3.2 Strategic Compacts

The emerging evidence from the various ICT for development strategies presented in Section 2 strongly suggests that, in order to reap the benefits of ICT for development, it is necessary to involve the full range of actors in the public and private sector in a process that is inclusive, open and participatory. In the case of an ICT as enabler strategy with a development focus, the relative success of Estonia and South Africa, for example, is positively correlated to the integration of multiple stakeholders and sector partnerships into the design process.

The key element here is the involvement of all sectors and stakeholders—not only in the design of strategies, but also, and perhaps more importantly, in their implementation—in such a way that each has specific roles and responsibilities. Strategic partnerships are required to aggregate the capabilities and resources to address the pervasive market failures in developing countries and to create win-win situations for the various sectors and stakeholders involved. Neither the government nor the private sector alone can achieve this objective—each is dependent on the cooperation of others to accomplish its goals.

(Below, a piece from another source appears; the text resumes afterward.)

bare Cu(111) slab, reaction HfCl4 → HfCl3* + Cl* at a full inhibitor layer of butyl(dimethylamino)dimethylsilane (bound by SiMe2(nBu)(NMe2) → SiC8H20N* + ½ H2; 1.3 per nm²), 1.48 nm² periodic slab, gas held at 10 Pa; transition-state theory on optB88-vdW//r²SCAN+rVV10 (remark: not checked against measurements; from a constrained structure, not a true saddle; the product can fall back, so it assumes a further step that takes 1 s; the top may be a constrained point on the way into the layer; with estimated vibrations); log10 of the net rate per site in s⁻¹, ignoring competing reactions (150 °C) -5.8; log10 of the net rate per site in s⁻¹, ignoring competing reactions (250 °C) -7.0; log10 of the net rate per site in s⁻¹, ignoring competing reactions (350 °C) -7.8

A new form of collaboration and coordinated action between public, private, civil society and international organizations is needed—a strategic compact. There is an urgent need to build upon, and go beyond, existing partnerships to redefine roles and responsibilities at the global, national, and local level.

The required characteristics of these new strategic compacts are:

Vision and Leadership. This includes grasping the potential for ICT to link national economies to the new global network to accelerate the achievement of broad development goals, as well as the leadership to promote broad partnerships at the global, national and local levels to support bottom-up initiatives. Heads of government should provide the necessary leadership to confront existing barriers and promote innovative solutions. National and international private industry should work closely together to adopt, adapt and develop technologies to meet the unique needs and challenges of the less fortunate. Civil society should be a critical player and help assure that ICT is used in a way that targets and addresses specific development goals and priorities. As is highlighted by Estonia’s experience, a strong vision which can be used to build consensus on national priorities and secure the commitment of all players involved is vital to the success of national ICT initiatives.

Strategic Alignment. A strategic compact can provide the space and pressure to address resistance, create ownership and devise incentives for change. A multi-stakeholder taskforce can thus work to align the goals, incentives, roles and responsibilities of diverse stakeholders and provide win-win opportunities. Without this sort of alignment, partnerships will not be sustainable and results will fall short of expectations for all involved.

Coordinated Action. Close coordination serves not only to prevent duplication of efforts, but also to achieve positive synergies. Cross-fertilization of ideas, multiple uses of ICT infrastructure and facilities, and a redirection of available resources to crucial and under-funded areas are examples of the gains to be realized from forming a strategic compact.

New Collaborative Partnerships. The successful design and implementation of a strategy focused on ICT as an enabler of development requires the formation of national compacts involving all stakeholders. South Africa’s ICT taskforces and councils—and Tanzania’s innovative eSecretariat which supports the work of the national eThink Tank—demonstrate the effectiveness of addressing ICT for development in a participatory and inclusive fashion. At the international level, both the G8 Digital Opportunity Task Force (Dot Force) and the UN ICT Task Force have made substantial contributions to furthering the understanding of ICT's role in the development process. Through sharing best practices, promoting dialogue, highlighting success stories, and building consensus on the new agenda, national and international strategic compacts are crucial ingredients to help countries harness the benefits of ICT as a development enabler.